Posted On: 23 Dec, 2017 07:26:57
Volume is important in day trading because stocks do not move without volume and the stock must move for you to make money. When a stock’s current volume is larger than its average volume it catches a traders attention. This tells us that something is going on that has traders interested and requires further investigation.
When a stocks is increasing in the volume, that stock has momentum. Momentum presents an opportunity to make money if you can time your entry correctly. Volume also helps us determine when stock's momentum run may be over, if you start to see the stock's volume decreasing it may be a sign that the run is over.

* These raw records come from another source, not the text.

Formula  Method  Work of adhesion W_adh for rigid separation [J/m²]
Mg(10-10)/single-layer α-In2Se3 (octahedral In down) junction  ML-r2SCAN+rVV10  2.40
Re(0001)/single-layer Bi2Te3 junction  ML-r2SCAN+rVV10  1.71
Pt3Sn(111)/single-layer PtTe2 junction  ML-r2SCAN+rVV10  1.41
1T-TaS2/single-layer Bi2Te3 junction  ML-r2SCAN+rVV10  0.28
ZrC(100)/single-layer BiOBr junction  ML-r2SCAN+rVV10  0.38
Au(110)/single-layer GaSe junction  ML-r2SCAN+rVV10  0.59
monolayer PtSe2 on NbN(100)  ML-r2SCAN+rVV10  1.55
Cu(110)/single-layer ZrSe3 junction  ML-r2SCAN+rVV10  1.60
Mg(0001)/single-layer PdSe2 junction  ML-r2SCAN+rVV10  3.45
monolayer BiOBr on ZrTe2  ML-r2SCAN+rVV10  0.21
NbS2/single-layer h-BN junction  ML-r2SCAN+rVV10  0.29
monolayer WSe2 on TaC(100)  ML-r2SCAN+rVV10  0.60
Re(0001)/single-layer SnSe junction  ML-r2SCAN+rVV10  2.65
In(101)/single-layer InSe junction  ML-r2SCAN+rVV10  0.35
Sb(0001)/single-layer GeSe junction  ML-r2SCAN+rVV10  0.36
Rh(110)/single-layer GeSe junction  ML-r2SCAN+rVV10  4.48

Task: estimate the ML-r2SCAN meta-GGA result for Hf$_{3}$V/a-ZrO$_{2}$, with 4.5 O/nm² at the interface (remark: a learned potential made the glass; this method failed a lab check).
Answer: effective work function 3.6 eV

Task: estimate the ML-r2SCAN meta-GGA result for crystalline WTlN$_{2}$/a-Al$_{2}$O$_{3}$ (remark: a learned potential made the glass; this method failed a lab check).
Answer: effective work function 4.2 eV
Cd(OH)F in P212121 (at 300 K) was studied in ML-r2SCAN, where its median group velocity v<sub>g</sub> of the heat carriers equals 2.0 km s⁻¹. monoclinic ZnCd<sub>2</sub>In<sub>5</sub>AsS<sub>8</sub> in Cm, no. 8 (at 300 K) was studied in ML-r2SCAN, where its median group velocity v<sub>g</sub> of the heat carriers equals 1.8 km s⁻¹. Within ML-r2SCAN, Pm31AsN30 in R-3 (at 300 K) is found to have a median group velocity v<sub>g</sub> of the heat carriers of 2.7 km s⁻¹. Within ML-r2SCAN, orthorhombic Sr<sub>2</sub>Lu<sub>2</sub>O<sub>5</sub> in Ima2, no. 46 (at 300 K) is found to have a median group velocity v<sub>g</sub> of the heat carriers of 2.5 km s⁻¹.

Estimates, from a fitted model

For each compound: ML-estimated volume per atom [Å³]; ML-estimated Debye temperature [K]
SnH8C2S2O6: 11.22 250
ReBi3O8: 14.57 250
Ce2YO2: 21.3 270
TaRh8: 14.04 440
NdCu3Sb0.3Ru3.7O12: 10.45 480
In2H16C6S5N2: 12.48 230
Ca2Si5Co3: 15.43 490
SrCrGdO4: 12.84 480
Y4GaErS9: 22.0 310
H4SeBr2N8F4: 14.21 190
NaEuSn: 31.1 200
Rb3Fe5P6O24: 13.83 430
KMnBTi2HO9: 11.54 500
TaPO: 13.58 420
CsTl3V4H6O15 [P2_1/c]: 14.50 220
CsGeNO: 19.13 260
Sr3Li4Cd5Sn5: 25.2 220
SrNb2As2O11: 14.08 410
Ho2As5F21: 15.80 220
EuH18I3O9: 12.68 220
ScH9N2Cl6: 14.62 260
LuCoIr: 16.11 260
LiMn1.2Ti0.8O4: 10.31 560
CaWF7: 15.50 280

For example, about a week ago using my pre-market scanner, I noticed that $NXTD stock price was up with lots of volume. This stock was also trading under $2.50 on December 15, 2017 and on December 20, 2017 the stock broke above $2.50. The next day's pre-market scan we noticed that $NXTD stock had rose to around $3.00, had volume, and news. These 3 signs are what we are looking for in a stock and they were all determinded from our pre-market scan. After checking the stock's float I knew I could possibly put myself in a position to profit form this. If you look at the picture below you can see the stock i now almost at $5.00.
Stocks with low volume we want to eliminate. Look for stocks trading with volume of at least $200,000 but stock’s trading with volume over a million are ideal. The more volume the quicker the stock moves which allows you to enter and exit you position quickly.
Stocks do not just move for no reason If a stock has unusual high volume there is a reason. Use volume to guide your need for research.